First, a quote from page 15 – “There are powerful economic forces behind the damaging increase in GHG emissions. The trend has been driven by the rapid industrialisation of emerging economies and mass consumption in developed economies. This pattern is set to increase in the future. By 2050, the global population is projected to reach 10 billion. It is predicted that an emerging-market middle class will double its share of global consumption from one-third to two-thirds, and the world economy is expected to quadruple. This welcome, broad-based rise in prosperity will cause emissions to exhaust the available carbon budget by a large margin.”

Yes, the rise in prosperity for those people in emerging economies is welcome. Nonetheless, such a rapid expansion in the economy leaves me disturbed. It’s hard enough to decarbonize our $84.8 trillion global economy as it stands, and we’ve been eating that elephant one bite at a time for some time now. In three decades, we may look up and realize three new elephants were added to our plates.

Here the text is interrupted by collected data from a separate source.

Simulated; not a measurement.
{"formula": "TiO", "space_group": "Pmm2", "property": "a calculation that gave no result", "of": {"calculation": "magnetocrystalline anisotropy", "settings": {"functional": "r2SCAN", "self-consistent": false}}, "method": {"name": "magnetocrystalline anisotropy, for the crystal as relaxed in r²SCAN+U (U = 1.4 eV on Ti)", "program": "dft"}, "notes": ["The remaining notes are on the crystal's structure and ground state.", "r²SCAN+U can choose the wrong magnetic order, or give one to a crystal that really has none.", "A U can give moments to a compound with one d electron that really has none, as it does the metal SrVO₃, and VO₂, whose ions really pair."], "caution": "The crystal's structure or ground state is in some doubt; see the notes after the results.", "structure": {"cell": {"a": 3.003, "b": 6.55, "c": 3.817}, "sites": [["Ti", "1a", 0, 0, 0], ["Ti", "2h", 0.5, 0.2771, 0.4714], ["O", "1b", 0, 0.5, 0.4697], ["O", "2h", 0.5, 0.2121, 0.9695]], "relaxed_in": "r²SCAN+U (U = 1.4 eV on Ti)", "starting_structure": "a calculated one from the Open Quantum Materials Database"}, "ground_state": {"method": "r²SCAN+U", "program": "dft", "energy_above_hull_meV_per_atom": 75, "magnetic_order": "antiferromagnetic"}, "notes_on_the_results": {"notes": ["The anisotropy is not settled, since its moments vanish in this functional.", "The remaining notes are on the crystal's structure and ground state.", "Another structure of this formula, one from the Materials Project in space group P-62m, lies 63 meV per atom below the crystal.", "The lowest calculated mixture of competing phases rests on the fitted energy of Ti, with which that metal's compounds are usually off by 0.1 eV for each of its atoms, and seldom by over 0.3. Alloys and other metal-rich compounds of Ti are left out in r²SCAN+U, and one of them might lower the mixture.", "The crystal comes out as a metal with its U, which suits insulators: a U favours moments, and an order of charges or orbitals that would open a gap can be missed."]}, "run_times": {"this_calculation": ["r²SCAN single point with force-theorem magnetic anisotropy, stopped by an error, 3 runs (12 atoms, 300 k-points, spin-polarised): 1.9 to 2.0 min each on 16 vCPUs (Intel Xeon), summing to 5.9 min."]}}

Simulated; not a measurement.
{"formula": "Zr4IrAu", "space_group": "P4/mmm", "property": "Mössbauer parameters", "of": {"nucleus": "193Ir"}, "method": {"name": "r²SCAN", "program": "our DFT code", "known_error": "In our tests its isomer shifts missed 7 measured ones by 0.12 mm/s on average, of a range of 2.5, but none was in an alloy."}, "notes": ["The parameters are for atoms at rest. They are calculated with harder PAW data than usual. Velocities are for the γ ray of 73 keV. The splitting has the sign of eQVzz, for the ground level's tabulated quadrupole moment Q of +751 mb (Stone, IAEA, INDC(NDS)-0833, 2021).", "The isomer shift is against Ir metal, from the density at the nucleus by a straight line that is fitted to the measured shifts of 7 sites. So few sites make the known error itself unsure, and five of them are complex ions, which we calculated in salts of our own choice. We have compared this nucleus's splitting with measurement in only one oxide, where they agreed.", "Spin–orbit coupling is left out, which can move the gradients at and beside Ir and Au. In our tests it moved some heavy elements' by next to nothing, and Bi's in Bi₂Se₃ by over half.", "In our repeats, our DFT code's and VASP's largest splittings of this nucleus differed by over a quarter in 8 of 34 crystals."], "values": {"sites": {"Ir": {"isomer_shift_mm_per_s": 1.66}}}, "structure": {"cell": {"a": 3.312, "c": 11.103}, "sites": [["Zr", "2g", 0, 0, 0.333], ["Zr", "2h", 0.5, 0.5, 0.1466], ["Ir", "1a", 0, 0, 0], ["Au", "1d", 0.5, 0.5, 0.5]], "relaxed_in": "r²SCAN", "starting_structure": "a guess, made by putting other elements into a known structure and scaling its cell"}, "ground_state": {"method": "r²SCAN", "program": "our DFT code", "energy_above_hull_meV_per_atom": 54, "magnetic_order": "none"}, "notes_on_the_results": {"notes": ["By Löwdin's projections, Ir's d orbitals hold 8.04 electrons, and dxy + dx²−y² − (dxz + dyz)/2 − dz² is +0.10, with z along the axis of Vzz. These counts move charge from anions to cations, so they compare only between sites with like neighbours, and to about 0.03 electron. A positive imbalance makes Vzz more positive, but uneven p orbitals, which aren't counted, often outweigh it."]}, "run_times": {"this_property": ["Our DFT code, r²SCAN single point with electric field gradients (6 atoms, 3,240 k-points, 800 eV cutoff): 47 s on 16 vCPUs (Intel Xeon).", "Our DFT code, r²SCAN single point with electric field gradients (6 atoms, 1,536 k-points, 800 eV cutoff): 76 s on 4 vCPUs (Intel Xeon).", "Our DFT code, r²SCAN single point (6 atoms, 726 k-points): 20 s on 4 vCPUs (Intel Xeon).", "Together these used 19 vCPU-minutes."]}}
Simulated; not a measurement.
{"formula": "La3Ag2Sn", "space_group": "Cmmm", "property": "magnetic moments under pressure", "method": {"name": "r²SCAN, from cells of slightly less and more volume with the shape and atoms relaxed, at 0 K", "program": "dft", "known_error": "In our tests of r²SCAN on three strongly magnetic metals, the net moment's fall with pressure was within 12% of the measured one in two of them, but three times too small in YFe₂, and in 29 crystals whose d ln m/d ln V was 1 or more, another meta-GGA found no magnetic order in half, and typically differed by a factor of two in the rest."}, "notes": ["The values leave out spin–orbit coupling."], "caution": "Some of these results are doubtful; see the notes after them.", "values": {"log_moment_slope_with_log_volume": 0.82, "hydrostatic_bulk_modulus_GPa": 49.5}, "structure": {"cell": {"a": 5.294, "b": 15.944, "c": 4.119}, "sites": [["La", "2a", 0, 0, 0], ["La", "4i", 0, 0.333, 0], ["Ag", "4j", 0, 0.1713, 0.5], ["Sn", "2c", 0.5, 0, 0.5]], "relaxed_in": "r²SCAN", "starting_structure": "a calculated one from the Alexandria database"}, "ground_state": {"method": "r²SCAN", "program": "dft", "energy_above_hull_meV_per_atom": 72, "magnetic_order": "ferromagnetic", "kind_of_order_is_decided_in_this_method": false}, "notes_on_the_results": {"notes": ["With 2% less and more volume (steps of 0.02 in ln V), and the shape and atoms relaxed, in the same magnetic order, the pressure changes by +1.03 and −0.96 GPa, which is a bulk modulus of 49.5 GPa. Each 1% of volume changes a by 0.36%, b by 0.54% and c by 0.10%.", "The integral of the spin density's size, which is 0.14 μB per atom, changes by −1.84% when squeezed and by +1.44% when stretched, so d ln m/d ln V is 0.82. The net moment changes by −0.011 and +0.008 μB per formula unit.", "Its elastic constants didn't settle whether the structure is mechanically stable, and these results are for it with its symmetry kept.", "The remaining notes are on the crystal's structure and ground state.", "The magnetic order is undecided, since the lowest states are too close to rank with confidence. DFT often gives a metal weak moments that the real one lacks, so this one's may not be real."]}, "run_times": {"this_property": ["r²SCAN relaxation in a fixed cell, 8 runs (6 atoms, 480 k-points, spin-polarised): from 16 s (1 step) to 1.9 min (3 steps) on 16 vCPUs, summing to 4.9 min."]}}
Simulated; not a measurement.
{"formula": "CuRh3O6", "space_group": "Cmmm", "property": "magnetic ground state among collinear orders", "method": {"name": "r²SCAN", "program": "dft", "known_error": "On oxides and halides that come out as metals without a U in our tests, it told rightly whether a magnet has a net moment or is an antiferromagnet in 25 of 44, and gave moments to 32 of 38 that have no magnetic order. Its competing phases and elements may have used any of our builds. Put on one zero, their energies agreed within 0.13 meV per atom in nine of ten, but about one magnetic run in fifty ended in another state."}, "notes": ["The moments are spins alone, and a site's is that within a sphere whose radius is about 0.4 of its atom's shortest bond.", "A label such as Rh1 counts that element's sites, in the structure's order.", "r²SCAN binds monovalent Cu in oxides too weakly against divalent Cu and the metal, by about 0.1 eV for each Cu atom in our test against measurement. So it makes Cu₂O unstable against CuO and Cu, though the real one is stable.", "Without a U, r²SCAN can turn an insulating oxide or halide with moments into a metal.", "r²SCAN can give a metal moments that are too large, or that the real one lacks, and can choose the wrong order."], "caution": "Some of these results are doubtful; see the notes after them.", "structure": {"cell": {"a": 7.225, "b": 9.923, "c": 3.031}, "sites": [["Cu", "2a", 0, 0, 0], ["Rh", "2b", 0.5, 0, 0], ["Rh", "4f", 0.25, 0.25, 0.5], ["O", "4j", 0, 0.1394, 0.5], ["O", "8p", 0.1828, 0.3635, 0]], "relaxed_in": "r²SCAN", "starting_structure": "a calculated one from the Open Quantum Materials Database"}, "values": {"magnetic_order": "antiferromagnetic", "kind_of_order_is_decided_in_this_method": false, "net_moment_μB_per_formula_unit": 0.0, "site_moments_μB": {"Cu": [0.6, -0.6], "Rh1": [0.04, -0.04], "O2": [0.04, -0.04]}, "list_of_orders": [{"order": "the ground state's order (spins opposed in all of the Cu–Cu pairs at 3.03 Å and all at 6.14 Å)", "energy_meV_per_magnetic_atom": -8.0}, {"order": "spins opposed in half of the Cu–Cu pairs at 3.03 Å and all at 6.14 Å", "energy_meV_per_magnetic_atom": -6.7}, {"order": "parallel spins", "energy_meV_per_magnetic_atom": -2.0}, {"order": "spins opposed in none of the Cu–Cu pairs at 3.03 Å and half at 6.14 Å", "energy_meV_per_magnetic_atom": 0.4}]}, "ground_state": {"method": "r²SCAN", "program": "dft", "energy_above_hull_meV_per_atom": 69}, "notes_on_the_results": {"notes": ["By their coarse meshes of k-points, the list's energies can be several meV off.", "The magnetic order is undecided, since the lowest states are too close to rank with confidence. One of them has a net moment of 0.4 μB per formula unit, and the values are for another. Spins are opposed in all of the Cu–Cu pairs at 3.03 Å.", "This is the lowest state found from 13 collinear starts. The list's distances and energies, per Cu, are from rougher runs with fewer k-points, on the structure relaxed from parallel spins. With the two compared states relaxed and with the full k-points, this state lies 6.4 meV per Cu below parallel spins. The list leaves out further states, from +6.3 up."]}}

The second gut punch, this time from the graph on page 17 - Our carbon budget for energy and industrial emissions to keep average temperature rise to 1.5°C by 2100 (i.e. the maximum amount of carbon we can emit to meet science-based climate goals) is 500 gigatons. Even with best available energy efficiency and zero carbon energy, materials production by itself will overshoot that carbon budget by 149 gigatons!!!

I’ll state it again, simpler this time. Just the way we make and consume stuff, setting aside energy, will still cause us to miss the Paris Climate goals.

These dire facts are why the Ellen MacArthur Foundation and Material Economics conducted this study. They wanted to show that scaling the circular economy is a necessary condition to reversing global warming, and they are right.

Once again from the paper, page 21 this time - “Applying circular economy principles to transform the way goods and materials are produced and used in the economy would offer significant potential to reduce GHG emissions. These can be summarized as follows: Design out waste and pollution to reduce GHG emissions; Keep products and materials in use to retain the embodied energy in products and materials; Regenerate natural systems to sequester carbon in soil and products” (emphasis in the original).

You can find a lot more material in the paper, and I urge you to read it all. In particular, they do a deep-dive in various sectors, including the built environment, transportation, and food systems. I suppose I focused more on the problem side of the coin in this post (apologies), but their research goes in-depth on the solution side as well. Further, the economic case for scaling circular economy solutions is tremendous.

My bottom-line in this post is simple though. Solving global warming won’t be easy, but take heart in knowing that solutions are literally everywhere. We can all be a part of creating the circular economy and reversing global warming, all at the same time.